Assignment
Repeat all of the data exactly. Leave nothing out.

------ Extracted material

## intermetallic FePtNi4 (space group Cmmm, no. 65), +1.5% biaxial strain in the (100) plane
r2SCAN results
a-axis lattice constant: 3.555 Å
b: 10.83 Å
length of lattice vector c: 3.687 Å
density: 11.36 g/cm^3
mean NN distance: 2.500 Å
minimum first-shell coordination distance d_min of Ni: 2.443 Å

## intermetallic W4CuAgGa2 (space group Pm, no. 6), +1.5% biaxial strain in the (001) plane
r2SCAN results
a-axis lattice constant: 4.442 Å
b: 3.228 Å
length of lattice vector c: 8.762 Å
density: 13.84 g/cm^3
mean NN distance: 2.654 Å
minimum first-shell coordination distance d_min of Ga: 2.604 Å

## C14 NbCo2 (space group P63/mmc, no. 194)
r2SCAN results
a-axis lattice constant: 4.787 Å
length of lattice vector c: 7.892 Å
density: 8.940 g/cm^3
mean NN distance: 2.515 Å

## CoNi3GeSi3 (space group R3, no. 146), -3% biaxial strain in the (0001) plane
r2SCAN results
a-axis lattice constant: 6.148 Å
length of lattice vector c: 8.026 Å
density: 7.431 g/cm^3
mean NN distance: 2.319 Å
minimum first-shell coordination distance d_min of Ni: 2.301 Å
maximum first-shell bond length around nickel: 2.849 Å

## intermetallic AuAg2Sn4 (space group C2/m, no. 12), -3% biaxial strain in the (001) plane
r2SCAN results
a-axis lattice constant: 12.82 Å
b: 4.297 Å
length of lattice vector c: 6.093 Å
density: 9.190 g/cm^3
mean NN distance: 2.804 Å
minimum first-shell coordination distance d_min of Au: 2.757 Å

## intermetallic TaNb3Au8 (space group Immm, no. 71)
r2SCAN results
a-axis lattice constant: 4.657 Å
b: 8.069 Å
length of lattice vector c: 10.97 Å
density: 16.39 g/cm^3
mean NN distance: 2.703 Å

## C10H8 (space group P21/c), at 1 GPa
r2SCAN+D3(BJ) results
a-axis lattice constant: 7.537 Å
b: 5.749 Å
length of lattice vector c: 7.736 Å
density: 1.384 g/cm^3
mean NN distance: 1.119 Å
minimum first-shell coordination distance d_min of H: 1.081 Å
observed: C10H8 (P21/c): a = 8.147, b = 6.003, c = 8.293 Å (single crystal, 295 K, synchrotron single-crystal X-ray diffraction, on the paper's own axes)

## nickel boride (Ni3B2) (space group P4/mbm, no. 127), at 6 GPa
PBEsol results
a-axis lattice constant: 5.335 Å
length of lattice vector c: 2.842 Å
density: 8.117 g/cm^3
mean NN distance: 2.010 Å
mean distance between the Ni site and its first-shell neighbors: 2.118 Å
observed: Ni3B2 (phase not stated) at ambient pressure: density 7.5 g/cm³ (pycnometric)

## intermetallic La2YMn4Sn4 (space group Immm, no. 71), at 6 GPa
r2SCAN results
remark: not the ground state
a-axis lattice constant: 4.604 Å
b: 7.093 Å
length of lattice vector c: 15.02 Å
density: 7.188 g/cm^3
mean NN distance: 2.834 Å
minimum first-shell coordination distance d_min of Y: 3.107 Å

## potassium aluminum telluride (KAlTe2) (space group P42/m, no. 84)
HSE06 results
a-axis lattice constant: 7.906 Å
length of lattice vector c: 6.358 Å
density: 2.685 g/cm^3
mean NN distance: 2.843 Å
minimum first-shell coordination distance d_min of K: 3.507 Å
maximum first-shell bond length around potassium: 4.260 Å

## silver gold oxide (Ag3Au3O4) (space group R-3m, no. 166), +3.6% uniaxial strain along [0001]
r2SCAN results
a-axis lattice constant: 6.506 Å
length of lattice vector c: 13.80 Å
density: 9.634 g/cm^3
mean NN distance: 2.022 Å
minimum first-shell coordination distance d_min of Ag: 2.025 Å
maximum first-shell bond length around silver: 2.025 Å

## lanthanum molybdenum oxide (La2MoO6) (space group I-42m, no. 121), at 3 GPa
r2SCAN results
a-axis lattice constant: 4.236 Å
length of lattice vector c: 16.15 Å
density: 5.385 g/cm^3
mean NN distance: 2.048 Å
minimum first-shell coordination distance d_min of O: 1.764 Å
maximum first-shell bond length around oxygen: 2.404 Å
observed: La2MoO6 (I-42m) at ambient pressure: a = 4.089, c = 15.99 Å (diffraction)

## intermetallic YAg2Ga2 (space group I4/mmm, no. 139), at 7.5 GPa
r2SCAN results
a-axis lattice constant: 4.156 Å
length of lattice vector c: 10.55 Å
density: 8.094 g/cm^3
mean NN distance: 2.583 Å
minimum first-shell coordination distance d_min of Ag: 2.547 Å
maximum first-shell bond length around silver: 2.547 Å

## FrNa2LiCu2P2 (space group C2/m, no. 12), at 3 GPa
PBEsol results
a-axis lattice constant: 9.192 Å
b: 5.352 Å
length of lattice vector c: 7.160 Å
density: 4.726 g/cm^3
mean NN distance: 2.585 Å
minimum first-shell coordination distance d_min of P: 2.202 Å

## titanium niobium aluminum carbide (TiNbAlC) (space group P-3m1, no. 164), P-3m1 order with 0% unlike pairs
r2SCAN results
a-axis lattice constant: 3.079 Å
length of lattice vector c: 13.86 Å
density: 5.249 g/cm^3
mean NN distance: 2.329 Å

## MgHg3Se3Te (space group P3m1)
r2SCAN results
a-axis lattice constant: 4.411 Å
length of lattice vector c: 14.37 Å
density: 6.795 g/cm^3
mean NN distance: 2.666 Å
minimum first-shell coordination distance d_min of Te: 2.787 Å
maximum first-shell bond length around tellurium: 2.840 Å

------------

Solution to this exercise
## intermetallic FePtNi4 (space group Cmmm, no. 65), +1.5% biaxial strain in the (100) plane
r2SCAN results
a-axis lattice constant: 3.555 Å
b: 10.83 Å
length of lattice vector c: 3.687 Å
density: 11.36 g/cm^3
mean NN distance: 2.500 Å
minimum first-shell coordination distance d_min of Ni: 2.443 Å

## intermetallic W4CuAgGa2 (space group Pm, no. 6), +1.5% biaxial strain in the (001) plane
r2SCAN results
a-axis lattice constant: 4.442 Å
b: 3.228 Å
length of lattice vector c: 8.762 Å
density: 13.84 g/cm^3
mean NN distance: 2.654 Å
minimum first-shell coordination distance d_min of Ga: 2.604 Å

## C14 NbCo2 (space group P63/mmc, no. 194)
r2SCAN results
a-axis lattice constant: 4.787 Å
length of lattice vector c: 7.892 Å
density: 8.940 g/cm^3
mean NN distance: 2.515 Å

## CoNi3GeSi3 (space group R3, no. 146), -3% biaxial strain in the (0001) plane
r2SCAN results
a-axis lattice constant: 6.148 Å
length of lattice vector c: 8.026 Å
density: 7.431 g/cm^3
mean NN distance: 2.319 Å
minimum first-shell coordination distance d_min of Ni: 2.301 Å
maximum first-shell bond length around nickel: 2.849 Å

## intermetallic AuAg2Sn4 (space group C2/m, no. 12), -3% biaxial strain in the (001) plane
r2SCAN results
a-axis lattice constant: 12.82 Å
b: 4.297 Å
length of lattice vector c: 6.093 Å
density: 9.190 g/cm^3
mean NN distance: 2.804 Å
minimum first-shell coordination distance d_min of Au: 2.757 Å

## intermetallic TaNb3Au8 (space group Immm, no. 71)
r2SCAN results
a-axis lattice constant: 4.657 Å
b: 8.069 Å
length of lattice vector c: 10.97 Å
density: 16.39 g/cm^3
mean NN distance: 2.703 Å

## C10H8 (space group P21/c), at 1 GPa
r2SCAN+D3(BJ) results
a-axis lattice constant: 7.537 Å
b: 5.749 Å
length of lattice vector c: 7.736 Å
density: 1.384 g/cm^3
mean NN distance: 1.119 Å
minimum first-shell coordination distance d_min of H: 1.081 Å
observed: C10H8 (P21/c): a = 8.147, b = 6.003, c = 8.293 Å (single crystal, 295 K, synchrotron single-crystal X-ray diffraction, on the paper's own axes)

## nickel boride (Ni3B2) (space group P4/mbm, no. 127), at 6 GPa
PBEsol results
a-axis lattice constant: 5.335 Å
length of lattice vector c: 2.842 Å
density: 8.117 g/cm^3
mean NN distance: 2.010 Å
mean distance between the Ni site and its first-shell neighbors: 2.118 Å
observed: Ni3B2 (phase not stated) at ambient pressure: density 7.5 g/cm³ (pycnometric)

## intermetallic La2YMn4Sn4 (space group Immm, no. 71), at 6 GPa
r2SCAN results
remark: not the ground state
a-axis lattice constant: 4.604 Å
b: 7.093 Å
length of lattice vector c: 15.02 Å
density: 7.188 g/cm^3
mean NN distance: 2.834 Å
minimum first-shell coordination distance d_min of Y: 3.107 Å

## potassium aluminum telluride (KAlTe2) (space group P42/m, no. 84)
HSE06 results
a-axis lattice constant: 7.906 Å
length of lattice vector c: 6.358 Å
density: 2.685 g/cm^3
mean NN distance: 2.843 Å
minimum first-shell coordination distance d_min of K: 3.507 Å
maximum first-shell bond length around potassium: 4.260 Å

## silver gold oxide (Ag3Au3O4) (space group R-3m, no. 166), +3.6% uniaxial strain along [0001]
r2SCAN results
a-axis lattice constant: 6.506 Å
length of lattice vector c: 13.80 Å
density: 9.634 g/cm^3
mean NN distance: 2.022 Å
minimum first-shell coordination distance d_min of Ag: 2.025 Å
maximum first-shell bond length around silver: 2.025 Å

## lanthanum molybdenum oxide (La2MoO6) (space group I-42m, no. 121), at 3 GPa
r2SCAN results
a-axis lattice constant: 4.236 Å
length of lattice vector c: 16.15 Å
density: 5.385 g/cm^3
mean NN distance: 2.048 Å
minimum first-shell coordination distance d_min of O: 1.764 Å
maximum first-shell bond length around oxygen: 2.404 Å
observed: La2MoO6 (I-42m) at ambient pressure: a = 4.089, c = 15.99 Å (diffraction)

## intermetallic YAg2Ga2 (space group I4/mmm, no. 139), at 7.5 GPa
r2SCAN results
a-axis lattice constant: 4.156 Å
length of lattice vector c: 10.55 Å
density: 8.094 g/cm^3
mean NN distance: 2.583 Å
minimum first-shell coordination distance d_min of Ag: 2.547 Å
maximum first-shell bond length around silver: 2.547 Å

## FrNa2LiCu2P2 (space group C2/m, no. 12), at 3 GPa
PBEsol results
a-axis lattice constant: 9.192 Å
b: 5.352 Å
length of lattice vector c: 7.160 Å
density: 4.726 g/cm^3
mean NN distance: 2.585 Å
minimum first-shell coordination distance d_min of P: 2.202 Å

## titanium niobium aluminum carbide (TiNbAlC) (space group P-3m1, no. 164), P-3m1 order with 0% unlike pairs
r2SCAN results
a-axis lattice constant: 3.079 Å
length of lattice vector c: 13.86 Å
density: 5.249 g/cm^3
mean NN distance: 2.329 Å

## MgHg3Se3Te (space group P3m1)
r2SCAN results
a-axis lattice constant: 4.411 Å
length of lattice vector c: 14.37 Å
density: 6.795 g/cm^3
mean NN distance: 2.666 Å
minimum first-shell coordination distance d_min of Te: 2.787 Å
maximum first-shell bond length around tellurium: 2.840 Å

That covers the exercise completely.